Among a busy schedule of skills workshops and seminars, where participants discussed everything from hunger and homelessness to reproductive rights to environmental protection, students learned from the experiences of the leading activists in their fields, including:
- Ruth Messinger, the president of American Jewish World Service, who has been leading the Jewish community's efforts to raise awareness on the genocide in Darfur, Sudan.
- Karen Austrian, who graduated from Columbia University just three years ago but is already making a huge difference in the lives of teenage girls in Kenya with the Binti Pamoja Center, a reproductive health and women's rights center in Nairobi that she co-founded.
- Manar Fawakhry, the Slifka coexistence scholar at Brandeis University, whose work with the Center for Humanistic Education is helping brige the gap between Jews and Arabs.
- David Eisner, the chief executive officer of the Corporation for National and Community Service, who came to administer the popular Senior Corps, AmeriCorps, and Learn and Serve America programs after a distinguished career on Capitol Hill and AOL Time Warner.

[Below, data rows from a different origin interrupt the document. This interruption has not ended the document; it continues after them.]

First-principles data

optB88-vdW//rev-vdW-DF2 run on Ir(MeCp)(chd) adsorbed on Ir(111) precovered with 7.4 O per nm², 1.61 nm² cell, chd: 1,3-cyclohexadiene (remark: the same calculation in rev-vdW-DF2 missed its lab check on clean surfaces; an adsorbed state may be short-lived) finished: surface binding energy of the adsorbate, E_b (negative if bound) = -1.24 eV, ΔΔE_ads vs. clean surface (positive = weaker binding) = 0.02 eV
transition-state theory on r2SCAN+rVV10 (no better than guessing on published processes) run on bare Ru(0001) vs. methylated a-SiO2 as a SiOCH model (2.8 nm⁻² Si-CH3, 1.4 nm⁻² OH), initial uptake of dicarbonyl(cyclopentadienyl)cobalt after the inhibitor acetylacetone (enol) (100 Pa; a full layer wherever it stays), gas-phase precursor at a pressure of 10 Pa (remark: this method missed its lab check on sticking probabilities; first steps on ideal surfaces, not a film's selectivity; one patch of a glass that a learned potential made; the slab may have a lower form; this approach missed its lab check on selectivity; uptake on Ru(0001) may be too high) finished: log10[uptake rate on Ru(0001) / uptake rate on SiOCH] at 150 °C = 12.1, log10[uptake rate on Ru(0001) / uptake rate on SiOCH] at 250 °C = 8.9, log10[uptake rate on Ru(0001) / uptake rate on SiOCH] at 350 °C = 7.1
optB86b-vdW on r2SCAN geometries run on NiAl intermetallic (Pm-3m), vacancy-mediated migration of Ta, Ni-site substitutional–vacancy pair, vacancy also on the Ni site (remark: not checked against measurements) finished: vacancy–solute binding energy, positive for attraction = 0.17 eV
PBE0-D3(BJ)//ωB97X-D3(BJ) run on the gas-phase ion-pair formation e⁻ + ZnCl(hmds) → ZnCl⁻ + hmds⁺ (rearranged) + e⁻, hmds: bis(trimethylsilyl)amido (remark: not checked against measurements) finished: minimum energy thermochemically required for the reaction at 0 K = 7.35 eV
r2SCAN meta-GGA run on amorphous mixed oxide of indium, gallium and zinc in the atomic proportions 1:1:2, O atom (bonded to 2 In and 1 Ga; 3.36 Å from the defect) at interstitial H (charge -1; as H on metal; nearest metals Zn at 1.5 Å, In at 2.0 Å, In at 3.3 Å, Zn at 3.6 Å and In at 3.7 Å) (remark: not checked against measurements; a learned potential made the glass; usually not the lowest form at this charge; includes a lasting rearrangement of the glass; without the cell's charged background, about 0.2 eV higher per unit of positive charge; with the core hole its sign may differ) finished: initial-state O 1s core-level binding energy shift relative to the O average in the defect-free film = -0.59 eV, O 1s binding energy shift in the initial-state approximation, relative to the same atom without the defect = -0.33 eV
RPBE//rev-vdW-DF2 run on O loss from RuO(acac)* to give Ru(acac)* and O* on Ru(10-11), acac: acetylacetonate finished: forward activation barrier from the adsorbed reactant = 0.30 eV
HSE06//r2SCAN+rVV10 run on rearranged, initially bare β-Si3N4(0001) with 2.0 N/nm² each replaced by 3 Cl, reaction N(surface) + 3/2 Cl2(g) → 3 Cl(surface) + 1/2 N2(g), A = 1.50 nm² per surface cell (remark: not checked against measurements; a rebuilt layer, which a real surface needn't reach; its edge-sharing tetrahedra may be unusually reactive) finished: ΔE_r averaged over coverage from 0 to this value = -9.02 eV
harmonic transition-state theory on rev-vdW-DF2 run on SiClF2(a) → SiClF(a) + F(a) on the Si-terminated (110) face of Mo3Si (remark: this method missed its lab check on barriers) finished: log10 k_f(200 °C) in s⁻¹ = 5.9, log10 k_f(300 °C) in s⁻¹ = 7.1, log10 k_f(400 °C) in s⁻¹ = 8.0, log10(k_rev/s⁻¹) at 300 °C, per site at unit coverages = 10.5
r2SCAN meta-GGA run on amorphous mixed oxide of indium, gallium and zinc in the atomic proportions 2:2:1, O atom (bonded to 3 In; 3.00 Å from the defect) at interstitial H (charge +1; as a hydroxyl; nearest metals In at 2.6 Å, In at 2.8 Å, In at 2.9 Å, In at 3.0 Å and Ga at 3.1 Å) (remark: such values missed their lab check; a learned potential made the glass) finished: NQCC C_Q for ¹⁷O = 5.47 MHz, η_Q = 0.30
ωB97M-V//ωB97X-D3(BJ) run on gas-phase electron-impact dissociative ionization RuOCl4 + e⁻ → O⁺ + RuCl4 + 2e⁻ (remark: not checked against measurements; a ground state's spin is unsure) finished: minimum energy thermochemically required for the reaction at 0 K = 16.68 eV
rev-vdW-DF2//r2SCAN+rVV10 run on amorphous-state AlOF, reaction Al* + 3 F* + 2 CH4(g) → Al vacancy + AlF(CH3)2(g) + 2 HF(g) at a top Al atom (originally bonded to 4 F and 2 O), on a reconstructed surface, cell area 1.39 nm² (remark: r2SCAN+rVV10 missed its lab check on which materials etch; one site of one small amorphous model) finished: ΔE_overall per atom removed = 8.30 eV
DFT (PBEsol) run on cluster of 2 Ru atoms on TiN(111) where the next N layer is replaced in full by NH, no chemical reaction with the support (remark: the same calculation in r2SCAN+rVV10 missed its lab check; rests on an intact structure that is metastable against reacting with the surface; an idealized termination) finished: energy of the heaped or upright form less the flat-lying form = -0.19 eV
r2SCAN+rVV10//rev-vdW-DF2 run on MoCl4(ads) → MoCl3(ads) + Cl(ads) on Mo(110) at a C2H5 precoverage of 3.6 nm⁻², lateral cell area: 1.12 nm² (remark: the same calculation in rev-vdW-DF2 missed its lab check on clean surfaces' barriers; it may split as it lands; further bonds break past the saddle) finished: forward activation barrier from the adsorbed reactant = 0.23 eV
PBEsol + defect scattering theory run on Al5W intermetallic (P6322), Al-site vacancy, Al site, Wyckoff 2b (remark: not checked against measurements; only the initial slope, as a whole at.% may add far less; may not be converged with the cell's size) finished: direction-averaged residual resistivity per atomic percent in the dilute limit = 10.7 μΩ cm per at.%
HSE06-D3(BJ) on r2SCAN+rVV10 geometries run on HCl (one molecule) on hexagonal bilayer SiO2 (free-standing, no defects) (remark: r2SCAN+rVV10 missed its lab check on the few such cases measured) finished: physisorption energy (negative if bound) = -0.192 eV, E(in-pore minimum) − E(sheet) − E(free gas) = 0.104 eV
r2SCAN with HSE06 band edges run on wurtzite GaN (P63mc), Cr interstitial defect, μ_i = μ_i(pure element) for every species (remark: a lower state may be missing; an unsure finite-size correction; not checked against measurements) finished: formation energy ΔE_f with the Fermi level at the center of the bandgap = 4.60 eV, most stable charge state with the Fermi level at midgap = 3 e
r2SCAN + T-matrix and Boltzmann transport run on 3C-SiC (F-43m), Er on C's site, charge +3, Er relaxed off the site, like an interstitial beside a vacancy, no free-carrier scattering, 1e20 defects/cm³ (remark: this method missed its lab check on dopants that give free carriers; may not be converged in the phonon mesh) finished: lattice thermal conductivity at 300 K with defect scattering from the mass difference only = 173 W m⁻¹ K⁻¹
HSE06 hybrid DFT run on O vacancy in the vicinity of the a-InGaZnO4/a-HfO2 interface, 2.0 Å into the amorphous InGaZnO4 from interface 2, total charge +2, reaction: H in the O vacancy + H on a nearby anion → the vacancy + H2 (remark: one path at one site in one model; an end point may not be fully relaxed; may include a change elsewhere in the stack; a higher saddle may be missing; not checked against measurements) finished: E_a,rev = 0.82 eV
RPBE ΔSCF on r2SCAN+rVV10 geometries run on Si-terminated bare CoSi2(111) surface (outermost trilayer Si-Co-Si), surface Si atom (bonded to 3 Co and Si, and to N of the adsorbate; 0.3 Å above the adsorbate-free surface's top heavy atom; one of 2 alike) beside reacted Ta(NMe2)5 (split into C8H24N4Ta (on Co and Si) and C2H6N (on Si)), surface concentration Γ = 0.91 nm⁻² (remark: its lab check passed, but had no case like this; other products may be lower) finished: E_B(Si 2p3/2) (E_F = 0, calibrated to one experimental line) = 99.55 eV, Si 2p3/2 CLS relative to the substrate component = 0.05 eV
LAK on r2SCAN geometries run on indium zinc oxide (amorphous, 2 In per 1 Zn), In atom (with a share of the trapped electrons; neighbours O at 2.05, 2.18, 2.19 and 2.30 Å; nearest metal In at 2.83 Å; 2.03 Å from the defect) at an O vacancy (charge 0; the missing O was bonded to 3 In; nearest metals In at 1.6 Å, In at 2.0 Å, In at 2.3 Å, In at 3.6 Å and In at 3.6 Å) (remark: such values missed their lab check, which had only other elements; a learned potential made the glass; it may ionize in a larger cell) finished: ¹¹⁵In C_Q = -172 MHz, η_Q = 0.73
r2SCAN meta-GGA run on 4H-SiC:As (P63mc, 1.56% of Si sites, [As] = 7.6×10²⁰ cm⁻³), neutral dopant in a periodic supercell, quasi-cubic site with 4 C neighbors, undoped r2SCAN lattice parameters, 3m site symmetry, without SOC (remark: the same calculation in HSE06 missed its lab check; another form is close in energy, and other methods may prefer it) finished: calculated electron-induced band gap change in the pristine host (jellium model, equal carrier density) = -0.006 eV, optical mass m_opt with the donors replaced by host atoms and jellium at the same free-electron count = 0.420 mₑ, unscreened ω_p of the jellium-compensated pristine host at equal electron concentration = 1.58 eV
r2SCAN meta-GGA run on reduced-density amorphous InGaZnO4 (ρ = 5.53 g cm⁻³), O atom (bonded to 1 In, 2 Ga and 1 Zn; 2.93 Å from the defect) at an O vacancy holding two H (charge 0; as two H on metals; the missing O was bonded to 1 In and 2 Ga; nearest metals Ga at 1.6 Å, In at 2.2 Å, Ga at 2.5 Å, Zn at 2.9 Å and Ga at 3.6 Å) (remark: not checked against measurements; a learned potential made the glass; with the core hole its sign may differ) finished: initial-state O 1s core-level binding energy shift relative to the O average in the defect-free film = 0.22 eV, O 1s binding energy shift in the initial-state approximation, relative to the same atom without the defect = -0.17 eV
LAK on r2SCAN geometries run on GaAs (F-43m) with Cd on 3.7% of the Ga sites (8.1×10²⁰ cm⁻³), periodic array of neutral dopants, at the undoped r2SCAN lattice, no spin-orbit coupling (remark: not checked against measurements) finished: doping-induced valence band edge shift (aligned at the host cores) = 0.164 eV, spectral weight P_Km(k) of the valence band edge state = 87 %, projection of the VBM state onto Cd = 5.1 %, change in CBM energy due to doping, with the host atom cores as reference = 0.045 eV, Bloch spectral weight of the CB edge = 94 %, projection of the CBM state onto Cd = 0.2 %
transition-state theory on r2SCAN+rVV10 run on mono-Cl-terminated Si(100)-(2×1) (one Cl bonded to each dimer atom), etch step Cl2(g) → Cl (held as an anion, near the surface but with no covalent bond to it) + Cl (on the site's own Si and its neighbour Si), with the surface's Si-Si (the named bond) parted (the first reaction of Cl2 near the Si-Si dimer bond of (*Si)2(*SiCl)SiCl), A = 1.18 nm² per surface cell (remark: this method missed its lab check on barriers; another bond may react more easily) finished: base-10 logarithm of the forward rate per unoccupied site in s⁻¹, from the gas at 1 Torr, 25 °C = -6.1, base-10 logarithm of the forward rate per unoccupied site in s⁻¹, from the gas at 1 Torr, 250 °C = -2.4, base-10 logarithm of the forward rate per unoccupied site in s⁻¹, from the gas at 1 Torr, 600 °C = -0.3, base-10 logarithm of the forward rate constant in s⁻¹ at 25 °C, with the adsorbed state as the initial state = 0.8, base-10 logarithm of the forward rate constant in s⁻¹ at 250 °C, with the adsorbed state as the initial state = 5.4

- Ross Born, the co-chief executive officer of Just Born, Inc., whose family-owned candy company takes community service so seriously that it grants every associate up to 24 paid hours a year to volunteer.
Students appreciated the opportunity to network with the guests, their congressional representatives, whom they met on a lobbying trip to Capitol Hill, and one another, and they left Washington eager to jump-start the social-action programs on their own campuses.
"I felt the conference was very informative, fun, interesting and quite powerful. I took some very important and necessary resources back to Davis with me," said Jaclyn Fromer, a student at the University of California, Davis.
"I am planning on meeting with our social-action club at Hillel in the coming week to discuss what I learned at Spitzer and how we can mobilize the students at Arizona to work for a certain cause," added Erin Searle from the University of Arizona.
Students interested in journalism took advantage of a special track designed for their needs, made possibly by the Darmstaedter Estate through the UJA-Federation of New York. Hillel partnered with the American Jewish Press Association to introduce the students to seasoned journalists, who offered advice on career planning and skill building, and bring them to the White House and Pentagon, where they met with public-affairs officers and the president's liaison to the Jewish community.